ST MARYS , Ohio — Kids and Car Safety, a national non-profit group that tracks and works to prevent hot car deaths said a little girl from St. Marys was the first child in Ohio to die in a hot car this year.
The Auglaize County Coroner’s Office said 13-month-old Ceicila Harting died from heat stroke after she was left in a hot car in June.
The preliminary autopsy report from the coroner showed investigators said she died after being left in her car seat inside the hot car.
>> NEW DETAILS: St. Marys 1-year-old’s death being investigated as possible homicide, report shows
The 911 callers said they had just gotten back from a long car ride and through the girl was sleeping and that the windows were down. They thought she was OK.

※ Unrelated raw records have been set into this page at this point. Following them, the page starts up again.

Calculated properties

compound & space group & system & method & remark & result \\
\hline
TiCoGe & P-62m & - & PBEsol & - & calculated band gap 0.00 eV \\
Ca$_{3}$MgZn$_{2}$N$_{2}$As$_{2}$ & Pm & - & r2SCAN+D4 & doubtful: it includes the strain energy of another functional's geometry & ΔH$_{f}$ -0.92 eV/atom \\
AgAuSn & F-43m & - & HSE06 & - & electronic DOS in a window of about ±0.2 eV centered on the Fermi energy 0.323 states/eV per atom; average Fermi velocity 12.91 10⁵ m/s \\
Al3BP3Sb & Amm2 & - & LAK & - & ΔH$_{f}$ -0.40 eV/atom \\
Au$_{4}$AgIn & Cmmm & - & SG4 & - & electronic DOS in a window of about ±0.2 eV centered on the Fermi energy 0.281 states/eV per atom \\
AgBi$_{3}$O$_{6}$ & P2/m & - & r2SCAN & - & average distance from the Ag site to its 4 nearest neighbors 2.004 Å \\
PbSiGe$_{2}$ & Pmm2 & - & LDA & - & calculated band gap 0.00 eV \\
Sc$_{4}$FeAl$_{3}$ & P4/mmm & - & OFR2 & - & electronic DOS in a window of about ±0.2 eV centered on the Fermi energy 0.341 states/eV per atom \\
Tl2MnF5 & P4/mmm & - & PBEsol & - & ΔH$_{f}$ -2.09 eV/atom \\
CuNb$_{2}$Sb$_{3}$ & P-4m2 & - & HSE12+SOC & - & electronic DOS in a window of about ±0.2 eV centered on the Fermi energy 0.389 states/eV per atom \\
In$_{4}$Ga$_{3}$AlAs$_{8}$ & P-4m2 & on the lattice of In4Ga3AlSb8 & r2SCAN & doubtful & extinction coefficient at 589 nm 1.906; index of refraction at 193 nm 0.876 \\
MgTi$_{2}$Pt$_{9}$ & P4/mmm & - & EAM (force field) & without LO-TO splitting & ω$_{max}$(Γ) 364 cm-1 \\
TiCo$_{6}$Si$_{5}$ & Cmmm & at 3 GPa & PBEsol & - & electronic DOS in a window of about ±0.4 eV centered on the Fermi energy 0.754 states/eV per atom; largest on-site spin moment 0.000 μB \\
CuScSeTe & R3m & - & PBEsol & - & Voigt–Reuss–Hill shear modulus 5.36 GPa; Young's modulus (Voigt–Reuss–Hill average) 15.59 GPa; elastic constant C$_{11}$ 83.67 GPa; elastic constant C$_{12}$ 57.39 GPa; elastic constant C$_{13}$ 46.45 GPa; elastic constant C$_{33}$ 59.37 GPa \\
BaSbO$_{3}$ & C2/m & +1.5% uniaxial strain along [001] & HSE06 & - & cell volume per atom 15.2 Å^3/atom \\
CdY$_{2}$GaO & P4/mmm & - & WC & - & electronic DOS in a window of about ±0.2 eV centered on the Fermi energy 0.470 states/eV per atom \\
TiMnIrRu & P42/mmc & - & MS1 & - & electronic DOS in a window of about ±0.2 eV centered on the Fermi energy 0.381 states/eV per atom; spin polarization P close to the Fermi level 68.25 %; largest on-site spin moment 3.617 μB \\
NbRu$_{7}$ & Fm-3m & - & SOGGA & - & cell volume per atom 13.7 Å^3/atom \\
MnIr4CuGa2 & P4/mmm & - & r2SCAN & - & cell volume per atom 13.6 Å^3/atom \\
TlAgMnSnCl6 & R3 & - & LDA & - & cell volume per atom 24.3 Å^3/atom \\
Th3P4-type La$_{3}$Te$_{4}$ & - & -2% uniaxial strain along [110] & HSE06 & - & electronic DOS in a window of about ±0.4 eV centered on the Fermi energy 0.616 states/eV per atom \\
SnPt3S8 & P-3m1 & - & rev-vdW-DF2 & - & cell volume per atom 19.4 Å^3/atom \\
VN & I4/mmm & - & rMS-RPBEl & - & electronic DOS in a window of about ±0.4 eV centered on the Fermi energy 0.827 states/eV per atom \\
GaNbO$_{4}$ & P1 & - & HSE06 & - & calculated lowest direct band-gap energy E$_{dir}$ 4.149 eV \\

Amber Rollins with Kids and Car Safety said, “We’re obviously devastated. We’ve been working on this issue for 25 years and every single time there’s a tragedy, our hearts just break all over again.”
According to Rollins, hot car deaths tend to happen when mom or dad or grandma or grandpa, whoever has the child, has even the slightest change to their normal schedule or daily routine.
It can be as simple as changing who takes the child to daycare or school that day.
“With these tragedies, people don’t believe it’s going to happen to them,” Rollins said.
She said there are apps for your phone that can set off child reminder alerts. But Rollins suggests only relying on them as an extra layer of protection.
“You forget your phone at home or it’s on silent, or you don’t have the push notifications set up correctly. So many things can go wrong so we don’t want parents to rely solely on them,” she said.
Kids and Car Safety is now pushing a bill that’s working its way through Congress that would make a child and pet detection a standard safety feature in every vehicle.
Its technology can detect kids and pets in the backseat and give an alert, including the location of the car. If someone walks away from the car without getting kids and pets our first.
Rollins said, “If this bill passes, you would not be able to buy a vehicle without that feature in it.”
One other thing Rollins and other hot car safety experts say you can do to try and prevent this tragedy from happening to you is put something you wouldn’t leave the car without, aside from your kids, in the backseat. It could be something like a wallet, phone or backpack.